India, as a natural competitor to China, also started implementing programs to safeguard their economy from the influence of China. One aspect of that is manufacturing of mobile phones, were India is trying to force manufacturers (via duties, taxes, tax breaks, etc.) to move as much of the supply chain and assembly to India.

HMD Global, the marker of Nokia phones, already makes all their phones available on the Indian market in India. But what does “make in India” mean? Well, mostly assembly of imported components from China. As Counterpoint Research points out, India imported $13 billion worth of mobile phone components in 2018. The local manufacturing of some parts and local assembly still adds value to Indian economy and brings the prices of phones down compared if they were imported, but more locally manufactured components is the goal. That means companies that make displays, and other components have to move to India, not just the phone manufacturers.

That’s why HMD Global, according to Economic Times, is finalising the plans of increasing the sourcing of components from local origin in India. Meaning, less parts imported from China, Vietnam or Indonesia, which brings the cost of phones down, allows a device to be faster out on the market and, I hope, will make components locally more available for repairs.

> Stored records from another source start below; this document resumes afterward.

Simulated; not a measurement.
{"material": "ZrC on AlGaN₂(10-10)", "family": "contacts to nitride semiconductors", "design": {"semiconductor": "AlGaN2", "face": "(10-10)", "contact": "ZrC"}, "name": "ZrC on AlGaN₂(10-10)", "semiconductor": "AlGaN2", "semiconductor_face": "(10-10)", "contact": "ZrC", "contact_structure": "rock salt", "contact_space_group": "Fm-3m", "spin": "none, so any magnetic order is left out", "terminating_element": null, "segregated_element": null, "method": "Periodic cells of alternating semiconductor and contact, each with two interfaces and its own orientation of the contact, which takes the strain. The learned potential PET-MAD chose each cell's endings and arrangement. Our DFT code then relaxed all but the semiconductor's middle in r²SCAN (PAW, 480 eV). A barrier joins r²SCAN's Fermi level to the bulk's HSE06 band edges through the electrostatic potential in that middle, with spin–orbit coupling in the valence edge. It is the named face's, and the interface energy is the mean of that face's and the opposite one's. The interface energy is against the bulk semiconductor and the strained contact, whose strain energy is the learned potential's, at the chemical potentials given, which are in the middle of any range that is left free, and against the pure element for any added atoms. That with no reservoir has each cell at the potentials that favour it least, of those that the two crystals allow with the difference between the two mixed elements held as given. A relaxation has settled once its forces are under 0.12 eV/Å and the next step promises under 0.03 eV, or once they are under 0.35 eV/Å and two steps have gained under 0.03 eV.", "check_against_measurements": {"summary": "This method failed its comparison with measurements on such contacts. Against published electron barriers of 13 contacts on GaN and AlN, it was 1.16 eV off (root mean square), though studies of n-type and p-type layers differ by more than that among themselves. Within one study, the difference between two contacts was 1.00 eV off, which is worse than the 0.42 eV of predicting none. AlGaN₂, BN, most compounds and interface energies are unchecked. That comparison came before the search was made to favour stoichiometric faces, and a rerun of most of its cases was still worse than predicting none. The calculated gaps of GaN and AlN are 3.15 and 5.61 eV, against a measured 3.43 (Liu et al., MRS Proceedings) and 6.02 (Physical Review B 82, 075208, 2010). So these values are this method's, and aren't known to be a real contact's.", "properties": {}}, "notes": ["with one cell, the barrier is that of the arrangement found, and another search could give a different one", "this face is nonpolar, but the ordered crystal's two sides differ, so the barrier is one side's, and is rough, as the potential's slope in the semiconductor's middle is followed in a straight line to the face", "every interface is clean and at 0 K; the search lets the outer 3 to 4 Å of each crystal mix, which for a reactive metal can take up most or all of the contact, as that may be only 11 Å thick", "the search is short and can miss the lowest arrangement, and the barriers have no image lowering or band bending", "the k-mesh is shifted to leave out the zone's centre, so states at a band's very edge aren't sampled; a negative barrier means that the Fermi level lies in the band, and its size is rough", "VASP supplied the band edges' small steps from the k-mesh to the true extrema, and the spin–orbit shift", "the two mixed elements' chemical potentials differ as the energies of formation of AlN and GaN do, or as nearly as the contact allows", "in choosing the cells, any more or less N than a stoichiometric face has was priced at whichever end of the semiconductor's range of chemical potentials favours it least", "AlGaN₂ is an ordered crystal, which stands for the alloy with equal parts"], "electron_barrier_eV": 1.52, "hole_barrier_eV": 2.66, "hse06_band_gap_eV": 4.18, "interface_energy_J_per_m2": 2.03, "interface_energy_with_no_reservoir_J_per_m2": 2.65, "values_are": "means over the cells", "cells_without_a_result": 0, "barrier_standard_error_eV": 0.27, "barrier_standard_error_is": "from the 0.27 eV by which such a contact's cells usually scatter", "chemical_potentials_against_the_elements_eV": {"Al": -2.6, "Ga": -0.65, "N": -0.65, "Zr": -1.07, "C": -1.07}, "cells": [{"contact_face": "(100)", "contact_strains_percent": [2.0, -5.6], "area_angstrom2": 64.1, "formula": "C32Al36Ga36N73Zr36", "electron_barrier_eV": 1.52, "hole_barrier_eV": 2.66, "interface_energy_J_per_m2": 2.03, "rough_electron_barrier_at_the_opposite_face_eV": 1.47, "k_mesh": [4, 4, 1], "largest_force_eV_per_angstrom": 0.032, "relaxation_settled": true, "thickest_mixed_layer_angstrom": 0.0, "contact_atoms": 68, "contact_atoms_over_3.6_angstrom_from_the_semiconductors": 43, "structure_from_the_learned_potential": {"lattice_angstrom": [[6.291, 0.0, 0.0], [0.0, 10.195, 0.0], [0.002, 1.01, 38.711]], "species": ["Zr", "C", "C", "Zr", "Zr", "Zr", "C", "C", "Zr", "Zr", "C", "C", "Zr", "Zr", "C", "C", "C", "Zr", "Zr", "Zr", "Zr", "C", "N", "N", "Al", "N", "N", "Al", "N", "Al", "Al", "N", "N", "Ga", "Ga", "N", "N", "Ga", "Ga", "N", "N", "Al", "Al", "Al", "Al", "N", "N", "N", "N", "N", "Ga", "Ga", "N", "Ga", "Ga", "Al", "N", "Al", "N", "Al", "N", "Al", "N", "Ga", "N", "Ga", "N", "Ga", "N", "Ga", "N", "Al", "N", "Al", "N", "Al", "N", "Al", "N", "Ga", "N", "Ga", "N", "Ga", "N", "Ga", "N", "Al", "N", "Al", "N", "Al", "N", "Al", "N", "Ga", "N", "Ga", "N", "Ga", "N", "Ga", "N", "Al", "N", "Al", "N", "Al", "N", "Al", "N", "Ga", "N", "Ga", "N", "Ga", "N", "Ga", "N", "Al", "N", "Al", "N", "Al", "N", "Al", "N", "Ga", "N", "Ga", "N", "Ga", "N", "Ga", "N", "Al", "Al", "N", "Al", "N", "Al", "N", "N", "N", "N", "Ga", "Ga", "N", "N", "Ga", "Ga", "Al", "Al", "N", "N", "Al", "Al", "N", "N", "N", "Ga", "N", "N", "Ga", "Ga", "Ga", "N", "Zr", "Zr", "C", "C", "Zr", "Zr", "C", "C", "Zr", "Zr", "C", "C", "Zr", "C", "C", "Zr", "Zr", "C", "C", "Zr", "Zr", "Zr", "Zr", "Zr", "Zr", "Zr", "Zr", "Zr", "C", "C", "C", "C", "C", "C", "Zr", "Zr", "Zr", "Zr", "Zr", "Zr", "C", "C", "C", "C", "C", "C"], "cartesian_positions_angstrom": [[6.29, 9.032, -15.963], [4.725, 0.531, -15.897], [1.564, 0.531, -15.896], [3.144, 2.292, -15.933], [6.29, 2.279, -15.917], [3.144, 9.025, -15.826], [1.566, 3.976, -15.721], [4.722, 3.977, -15.719], [6.291, 5.656, -15.745], [3.145, 5.65, -15.727], [4.737, 7.355, -15.609], [1.552, 7.356, -15.604], [4.686, 0.65, -13.724], [1.605, 0.65, -13.725], [3.146, 2.148, -13.66], [6.291, 2.14, -13.61], [3.146, 9.234, -13.453], [1.573, 3.797, -13.4], [4.714, 3.798, -13.4], [1.618, 7.338, -13.314], [4.678, 7.336, -13.318], [3.146, 5.702, -13.287], [6.29, 5.642, -13.2], [-0.002, 8.167, -11.438], [3.145, 9.875, -11.39], [3.147, 3.458, -11.366], [0.001, 3.415, -11.364], [0.001, 10.034, -11.288], [3.143, 8.02, -11.257], [0.0, 5.241, -11.238], [3.146, 5.309, -11.231], [4.687, 0.542, -10.575], [1.603, 0.543, -10.574], [4.707, 2.583, -10.56], [1.587, 2.583, -10.559], [1.549, 5.718, -10.342], [4.742, 5.718, -10.341], [1.538, 7.618, -10.305], [4.75, 7.617, -10.306], [4.716, 3.166, -8.691], [1.574, 3.166, -8.691], [1.58, 10.231, -8.636], [4.711, 10.231, -8.636], [1.568, 5.057, -8.573], [4.724, 5.057, -8.572], [1.557, 8.348, -8.575], [4.732, 8.348, -8.576], [6.291, 0.591, -7.761], [3.145, 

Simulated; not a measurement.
{"series": "CH3C(C)NH2*, on the clean faces of conductors", "what_changes": "the face", "about": "These values are gathered from the members' own records, and the series may have further members that aren't given here. A pair of members is compared in the methods that have both. The methods disagree on it if two put it in opposite orders, each by more than any stated margin, and it's otherwise too close to tell if one is within that margin. Signs are counted likewise. A percentage is null where the mean size is within the margin. Agreement between methods doesn't show that they're right.", "quantities": [{"quantity": "the energy of 3 CH4(g) + NH3(g) → CH3C(C)NH2* + 5 H2(g), in eV", "methods_and_checks": ["Plane-wave PAW DFT. rev-vdW-DF2 made the structures and vibrations, from starts that learned potentials proposed, and r²SCAN+rVV10, optB88-vdW and RPBE are single points on those structures. optB88-vdW is close kin to rev-vdW-DF2, so their agreement shows little, and RPBE has no dispersion, so it binds large fragments too weakly. A star marks what is adsorbed. Each fragment is alone in its cell on a clean face, where a film that grows is crowded and rough. Energies are electronic, with no zero-point energy unless they say so. Against 9 binding energies of H, O and small molecules on Ru, Rh and Ir, derived from measurements, the mean absolute error was 0.33 eV (29% of the mean size) in rev-vdW-DF2, 0.49 (43%) in r²SCAN+rVV10, 0.33 (29%) in optB88-vdW and 0.29 (25%) in RPBE. In rev-vdW-DF2, all of them were too strong. RPBE's error is mostly that of NH₃ and two alkanes, which it binds too weakly or not at all. In rev-vdW-DF2, 7 differences between them of over 0.2 eV (0.61 on average) were 25% off, and 100% had the right sign. So rev-vdW-DF2 missed our pass mark (0.2 eV and 25%, with differences under 50% off and 85% right in sign). Trends between faces are barely tested. No measured case had a halogen, a precursor or a large ligand, or was on Mo or a compound."], "members": [{"member": "Co(0001)", "rev-vdW-DF2": 2.52, "r²SCAN+rVV10": 3.2, "optB88-vdW": 2.57, "RPBE": 4.14}, {"member": "Rh(111)", "rev-vdW-DF2": 1.97, "r²SCAN+rVV10": 2.16, "optB88-vdW": 2.06, "RPBE": 3.55}], "agreement": {"margin": 0.05, "all methods but RPBE": {"on_each_member's_sign": {"agree": 2, "disagree": 0}, "on_each_pair's_order": {"agree": 1, "disagree": 0}}, "all methods": {"on_each_member's_sign": {"agree": 2, "disagree": 0}, "on_each_pair's_order": {"agree": 1, "disagree": 0}}, "r²SCAN+rVV10 against rev-vdW-DF2": {"on_each_member's_sign": {"agree": 2, "disagree": 0}, "on_each_pair's_order": {"agree": 1, "disagree": 0}, "mean_difference": 0.435, "mean_absolute_difference_as_percent_of_the_mean_size": 19.4, "mean_absolute_difference_in_changes_between_members_as_percent_of_their_mean_size": 89.1}, "optB88-vdW against rev-vdW-DF2": {"on_each_member's_sign": {"agree": 2, "disagree": 0}, "on_each_pair's_order": {"agree": 1, "disagree": 0}, "mean_difference": 0.07, "mean_absolute_difference_as_percent_of_the_mean_size": 3.1, "mean_absolute_difference_in_changes_between_members_as_percent_of_their_mean_size": 7.3}, "RPBE against rev-vdW-DF2": {"on_each_member's_sign": {"agree": 2, "disagree": 0}, "on_each_pair's_order": {"agree": 1, "disagree": 0}, "mean_difference": 1.6, "mean_absolute_difference_as_percent_of_the_mean_size": 71.3, "mean_absolute_difference_in_changes_between_members_as_percent_of_their_mean_size": 7.3}}}]}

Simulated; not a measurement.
{"series": "ZrO2 with n Nb on cation sites and n N on anion sites, in a cell of 32 formula units, stress-free", "what_changes": "the number n", "about": "These values are gathered from the members' own records, and the series may have further members that aren't given here. A pair of members is compared in the methods that have both. The methods disagree on it if two put it in opposite orders, each by more than any stated margin, and it's otherwise too close to tell if one is within that margin. Signs are counted likewise. A percentage is null where the mean size is within the margin. Agreement between methods doesn't show that they're right.", "quantities": [{"quantity": "the monoclinic (P2₁/c) phase's energy over the polar phase's, in meV per formula unit", "methods_and_checks": ["DFT, from structures that the learned potential PET-MAD proposed. Each semilocal functional has its own relaxations, and any other method is a single point on those of r²SCAN+rVV10. The nearest checks against measurements follow, for r²SCAN+rVV10. The tetragonal phase's energy over the monoclinic's at 0 K, against the heats of that change in hot HfO2 and ZrO2: 28% too high on 2 values (mark 30%); the change is 98% off. This missed our marks. Whether the dopants with which one lab found a high remanent polarisation (Y, La, Sr, Ba, Nd, Sm and Er) favour polar over monoclinic HfO2, at 6.25%, more than those with a low one (Al, Ga, In, Mg, Co and Ni): 42 of 42 pairs go the right way. This met our marks. The order within either group wasn't tested. Which way HfO2's phases move with more Y, Sr, Ba, Mg or Ce, against experiment: 5 of 6 go the right way. This met our marks. The wrong one is Mg's."], "members": [{"member": "n = 0 (Zr32O64)", "r²SCAN+rVV10": -34.2, "r²SCAN": -50.4, "PBEsol": -52.7, "LDA": -39.5, "HSE06": -62.7, "RPA@r²SCAN": -39.3}, {"member": "n = 1 (Zr31NbO63N)", "r²SCAN+rVV10": -36.9, "r²SCAN": -52.9, "PBEsol": -55.5, "LDA": -42.9, "HSE06": -65.0}, {"member": "n = 4 (Zr28Nb4O60N4)", "r²SCAN+rVV10": -44.7, "r²SCAN": -60.4, "PBEsol": -63.1, "LDA": -51.5, "HSE06": -73.2}], "agreement": {"margin": 2.0, "all methods": {"on_each_member's_sign": {"agree": 3, "disagree": 0}, "on_each_pair's_order": {"agree": 3, "disagree": 0}}, "r²SCAN against r²SCAN+rVV10": {"on_each_member's_sign": {"agree": 3, "disagree": 0}, "on_each_pair's_order": {"agree": 3, "disagree": 0}, "mean_difference": -16.0, "mean_absolute_difference_as_percent_of_the_mean_size": 41.4, "mean_absolute_difference_in_changes_between_members_as_percent_of_their_mean_size": 4.8}, "PBEsol against r²SCAN+rVV10": {"on_each_member's_sign": {"agree": 3, "disagree": 0}, "on_each_pair's_order": {"agree": 3, "disagree": 0},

HMD Global isn’t the only company struggling and trying to improve their manufacturing capabilities in India. As Counterpoint points out, Reliance Jio imported 40% of their Jio Phones in 2018, with other companies facing similar challenges. Moving the supply chain is a long-term process, and that could also be the reason Indian authorities will likely postpone the duties on touchscreens and other components (you can check in the table above) that were supposed to be implemented this or next year.